We chose these weights based on what matters most in production. Concurrency is weighted highest because it's the first thing that breaks when real users show up. Infrastructure gets a baseline weight because features like CDN and real-time are table stakes for production apps.

What we don't measure (yet)

  • Code generation quality — other benchmarks cover this. We focus on infrastructure.
  • Developer experience — subjective and impossible to benchmark objectively.
  • Pricing — changes too frequently and depends on usage patterns. We may add cost-per-request analysis in a future report.
  • Security — requires a different methodology (penetration testing, header analysis, dependency auditing). Planned for Q3.
  • Geographic latency — all tests run from us-east-1. Multi-region testing is planned.

Limitations and biases

We are transparent about the limitations of this benchmark:

  • OpenKBS is a tested platform. The infrastructure that runs this website (OpenKBS) is also one of the platforms we benchmark.

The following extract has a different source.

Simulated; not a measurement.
{"reaction": "GeHEt3 → GeEt3 + H", "what": "Loss of H from triethylgermane as a radical, in the gas", "ligands": {"Et": "ethyl"}, "about": "Each species is calculated as one uncharged molecule in vacuum, in its lowest form found, whatever its form in a real solid, liquid or vapour. Molecules are chosen to fill series, and some have never been made.", "series": ["Loss of H from MHEt3 as a radical, in the gas", "Loss of H from GeHZ3 as a radical, in the gas", "Loss of H from GeHₙEt₄₋ₙ as a radical, in the gas"], "method": {"program": "The DFT code, in Gaussian basis sets, with all electrons and scalar relativity (X2C).", "structures": "Shapes, conformers and spins were searched with the learned potential OrbMol-v2. The lowest few of each spin were then relaxed in PBE0-D3(BJ), which also gave the harmonic vibrations. That used x2c-TZVPPall on C and H, and the energies' basis on other atoms.", "energies": "Single points on those structures, each with a search for lower electronic states, in x2c-TZVPPall (quadruple zeta from K on) with added diffuse functions, and with no counterpoise correction. Open shells are unrestricted, and so is a singlet where that lowers it. Each species has the spin that is lowest in ωB97M-V, which is the main method. ωB97M(2) is a double hybrid.", "CCSD(T)": "On restricted Hartree–Fock orbitals, in x2c-TZVPPall, plus MP2's change on going to x2c-QZVPPall with added diffuse functions. Hf to Hg instead have cc-pwCVTZ-PP and cc-pwCVQZ-PP, with core potentials. The valence is correlated, with any shells just under it, and the rest is frozen. It isn't extrapolated to a complete basis.", "thermal_terms": "An ideal gas at 1 bar, of rigid rotors with PBE0-D3(BJ)'s unscaled harmonic vibrations. The entropy of modes under about 100 cm⁻¹ is damped by Grimme's formula. Only one conformer counts, so entropies and free energies of floppy molecules are rough. All the methods share these terms, and the spin–orbit shift.", "charges_and_bond_orders": "Intrinsic charges and spin populations come from the DFT code's own form of intrinsic atomic orbitals, and bond orders are Wiberg–Mayer indices in similar orbitals.", "spin_orbit_coupling": "Only degenerate radicals' first-order lowering is counted, from their PBE0 orbitals, or for a free atom from the DFT code's built-in PBE atom."}, "check_against_measurements": "On 36 measured main-group bond enthalpies (nearly all to H, halogens or alkyls, and none of them to Ga or In), ωB97M-V is off by a mean of 10 kJ/mol (3.1%), and passes the marks that were set beforehand. Its changes between like molecules are 18% off, and 40 of the 40 clear ones have the right sign. The other methods' mean errors are PBE0-D3(BJ) 4.7% on 39, r²SCAN-D4 5.4% on 39, ωB97M(2) 3.3%, CCSD(T) 3.3% on 38. Cases that the two ωB97M functionals were probably fitted to don't count for those.", "check_of_the_search": "Of 139 random reactions that were searched again, with 2.5 times the effort and other random starts, 0 of 263 species and 2 of 32 saddles came out over 4 kJ/mol lower. The largest fall in a barrier was 41 kJ/mol (13%). The reaction enthalpies moved by a mean of 0.1 kJ/mol (0.04%). That leaves out 1 whose repeat hadn't ended.", "products_less_reactants": {"enthalpy_at_298_K_kJ_per_mol": {"ωB97M-V": 355.5, "PBE0-D3(BJ)": 343.3, "r²SCAN-D4": 344.6, "ωB97M(2)": 359.4, "CCSD(T)": 360.3}, "agreement": "The 5 values agree on its sign. They span 17 kJ/mol, or 5% of ωB97M-V's.", "its_parts_kJ_per_mol": {"ωB97M-V electronic energy": 372.5, "spin–orbit shift": 0.0, "PBE0-D3(BJ) zero-point energy": -23.0, "heating to 298 K": 5.9}, "PBE0-D3(BJ)_entropy_at_298_K_J_per_mol_K": 120, "ωB97M-V_Gibbs_energy_at_1_bar_kJ_per_mol": {"298 K": 320, "500 K": 295, "700 K": 270}, "D3(BJ)_dispersion's_part_of_PBE0's_value_kJ_per_mol": 1.6}, "the_broken_bond_in_PBE0-D3(BJ)": {"ligand": "H", "distances_Å": {"Ge–H": 1.543}, "bond_order": 0.93, "relaxed_force_constant_N_per_m": 250, "ligand's_intrinsic_charge_e": -0.12, "ligand's_Bader_charge_e": -0.39, "electronic_energy_to_part_the_unrelaxed_fragments_kJ_per_mol": 361, "their_relaxation_afterwards_kJ_per_mol": {"the rest": -1, "the ligand": 0}}, "ceilings_on_the_rate": {"method": "A rough ceiling, as no path was searched: the equilibrium constant, times the rate at which the two products would rejoin if every collision of hard spheres 5 Å across did so, and at most kT/h. A barrier to rejoining, a change of spin or the need to line up makes the real rate lower, perhaps by powers of ten. It's the forward rate alone, in the high-pressure limit, so a small molecule at a reactor's pressure can be far slower, and a surface far faster. The rates aren't checked against measurements, and an error of 10 kJ/mol changes one 8-fold at 300 °C. The methods share their entropies, whose error can be tenfold too, and isn't in the spread.", "200 °C": {"log10_of_the_rate_per_s": {"ωB97M-V": -22.4, "PBE0-D3(BJ)": -21.0, "r²SCAN-D4": -21.2, "ωB97M(2)": -22.8, "CCSD(T)": -22.9}, "spread_across_methods_in_powers_of_ten": 1.9, "in_ωB97M-V": {"set_by": "the products' parting", "ΔH_kJ_per_mol": 358, "log10_of_the_prefactor_of_exp(−ΔH/RT)_per_s": 17.1}}, "300 °C": {"log10_of_the_rate_per_s": {"ωB97M-V": -15.5, "PBE0-D3(BJ)": -14.4, "r²SCAN-D4": -14.5, "ωB97M(2)": -15.9, "CCSD(T)": -15.9}, "spread_across_methods_in_powers_of_ten": 1.5, "in_ωB97M-V": {"set_by": "the products' parting", "ΔH_kJ_per_mol": 359, "log10_of_the_prefactor_of_exp(−ΔH/RT)_per_s": 17.2}}, "400 °C": {"log10_of_the_rate_per_s": {"ωB97M-V": -10.7, "PBE0-D3(BJ)": -9.7, "r²SCAN-D4": -9.8, "ωB97M(2)": -11.0, "CCSD(T)": -11.1}, "spread_across_methods_in_powers_of_ten": 1.3, "in_ωB97M-V": {"set_by": "the products' parting", "ΔH_kJ_per_mol": 359, "log10_of_the_prefactor_of_exp(−ΔH/RT)_per_s": 17.2}}}, "species": [{"species": "GeHEt3", "name": "triethylgermane", "formula": "C6H16Ge", "spin": "singlet", "starts_relaxed": {"by the learned potential": 32, "by DFT, until clearly higher": 3}, "in_PBE0-D3(BJ)": {"bonds_to_the_centre": [{"ligand": "H", "count": 1, "distances_Å": {"Ge–H": 1.543}, "bond_order": 0.93, "relaxed_force_constant_N_per_m": 250, "ligand's_intrinsic_charge_e": -0.12}, {"ligand": "Et", "count": 3, "distances_Å": {"Ge–C": 1.959}, "bond_order": 0.91, "relaxed_force_constant_N_per_m": 248, "ligand's_intrinsic_charge_e": -0.23}], "angles_degrees": {"C–Ge–C": [110, 111], "C–Ge–H": [109]}, "centre's_charge_e": {"intrinsic": 0.8, "Bader": 1.51}, "dipole_moment_D": 0.58, "highest_filled_level_eV": -7.57, "orbital_gap_eV": 7.39, "zero_point_energy_kJ_per_mol": 536.3, "entropy_at_298_K_J_per_mol_K": 436, "strongest_harmonic_infrared_bands_[cm⁻¹,km/mol]": [[752, 114], [2076, 176], [3037, 112], [3103, 103], [3116, 106]], "atoms_Å": "Ge 0.000 0.000 0.000; H -1.220 0.302 -0.894; C -1.170 1.086 2.441; C -0.600 -0.197 1.854; H -1.508 0.947 3.471; H -0.427 1.887 2.449; H -2.025 1.445 1.862; H 0.252 -0.545 2.444; H -1.342 -0.999 1.884; C 1.465 -1.517 -2.015; C 0.859 -1.647 -0.624; H 1.927 -2.450 -2.346; H 0.710 -1.245 -2.756; H 2.238 -0.745 -2.043; H 1.627 -1.919 0.106; H 0.114 -2.445 -0.600; C 2.505 1.281 0.729; C 1.264 1.492 -0.127; H 3.046 0.378 0.436; H 2.248 1.174 1.786; H 3.203 2.118 0.648; H 0.742 2.407 0.164; H 1.535 1.617 -1.179"}}, {"species": "GeEt3", "name": "triethylgermanium", "formula": "C6H15Ge", "spin": "doublet", "⟨S²⟩_in_ωB97M-V": 0.751, "starts_relaxed": {"by the learned potential": 32, "by DFT, until clearly higher": 3}, "in_PBE0-D3(BJ)": {"bonds_to_the_centre": [{"ligand": "Et", "count": 3, "distances_Å": {"Ge–C": 1.975}, "bond_order": 0.92, "relaxed_force_constant_N_per_m": 225, "ligand's_intrinsic_charge_e": -0.22}], "angles_degrees": {"C–Ge–C": [109]}, "centre's_charge_e": {"intrinsic": 0.65, "Bader": 1.08}, "centre's_intrinsic_spin_population": 0.85, "dipole_moment_D": 0.73, "highest_filled_level_eV": -5.15, "orbital_gap_eV": 3.23, "zero_point_energy_kJ_per_mol": 513.3, "entropy_at_298_K_J_per_mol_K": 441, "strongest_harmonic_infrared_bands_[cm⁻¹,km/mol]": [[575, 33], [3035, 153], [3096, 33], [3103, 59], [3117, 96]], "atoms_Å": "Ge 0.000 0.000 0.000; C -1.163 -1.388 2.314; C -1.357 -0.171 1.424; H -1.925 -1.444 3.095; H -1.214 -2.315 1.738; H -0.190 -1.370 2.810; H -2.341 -0.185 0.950; H -1.309 0.753 2.012; C 0.878 2.062 -1.903; C -0.226 1.738 -0.910; H 0.723 3.035 -2.376; H 0.932 1.315 -2.697; H 1.857 2.090 -1.418; H -1.204 1.735 -1.398; H -0.276 2.496 -0.121; C 2.031 1.022 1.820; C 1.804 -0.089 0.801; H 1.313 0.967 2.641; H 3.032 0.967 2.258; H 1.930 2.010 1.366; H 1.924 -1.072 1.262; H 2.536 -0.033 -0.008"}}, {"species": "H", "name": "hydrogen atom", "formula": "H", "smiles": "[H]", "spin": "doublet", "⟨S²⟩_in_ωB97M-V": 0.75}], "run_times": ["search over shapes, conformers and spins, with the learned potential OrbMol-v2, 2 runs (22 to 23 atoms): 150 to 189 s each on 4 vCPUs (AMD EPYC).", "PBE0-D3(BJ) relaxations and vibrations, in the DFT code, 2 runs (22 to 23 atoms): 277 to 362 s each on 8 vCPUs (AMD EPYC).", "single points in four functionals, with PBE0's charges and bond orders, in the DFT code, 2 runs (22 to 23 atoms): 114 to 117 s each on 8 vCPUs (AMD EPYC).", "PBE0-D3(BJ) relaxations and vibrations, in the DFT code (1 atoms): 4 s on 4 vCPUs (Intel Xeon).", "single points in four functionals, with PBE0's charges and bond orders, in the DFT code (1 atoms): 7 s on 4 vCPUs (Intel Xeon).", "CCSD(T) in a triple-zeta basis, and MP2 in a quadruple-zeta one, in the DFT code (23 atoms): 275 s on 32 vCPUs (AMD EPYC).", "CCSD(T) in a triple-zeta basis, and MP2 in a quadruple-zeta one, in the DFT code (22 atoms): 35 s on one H200.", "CCSD(T) in a triple-zeta basis, and MP2 in a quadruple-zeta one, in the DFT code (1 atoms): 2 s on 4 vCPUs (AMD EPYC).", "PBE0-D3(BJ) single points of the two unrelaxed fragments, in the DFT code (22 atoms): 9 s on 8 vCPUs (AMD EPYC)."]}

We address this by publishing our methodology, raw data, and test scripts. If our numbers for OpenKBS look wrong, you can verify them yourself.
  • Single test application. Different apps stress different parts of the infrastructure. A CPU-heavy image processing app would produce different results than our CRUD-heavy test app.
  • Single region. All tests run from us-east-1. Platforms with edge deployments may perform better from other regions.
  • Point-in-time data. Platforms update their infrastructure regularly. Our benchmarks reflect performance at the time of testing. We re-run quarterly.

How to replicate

The full benchmark suite is open: the API specification (SPEC.md), k6 scripts, orchestration scripts, and aggregation tooling. Give the SPEC.md to any vibe coding platform and ask it to implement the Notes API. Then run ./benchmark/scripts/run-all.sh <platform> <base_url> against the deployed endpoint. If you get different results, we want to know. We'd rather be wrong in public than right in private.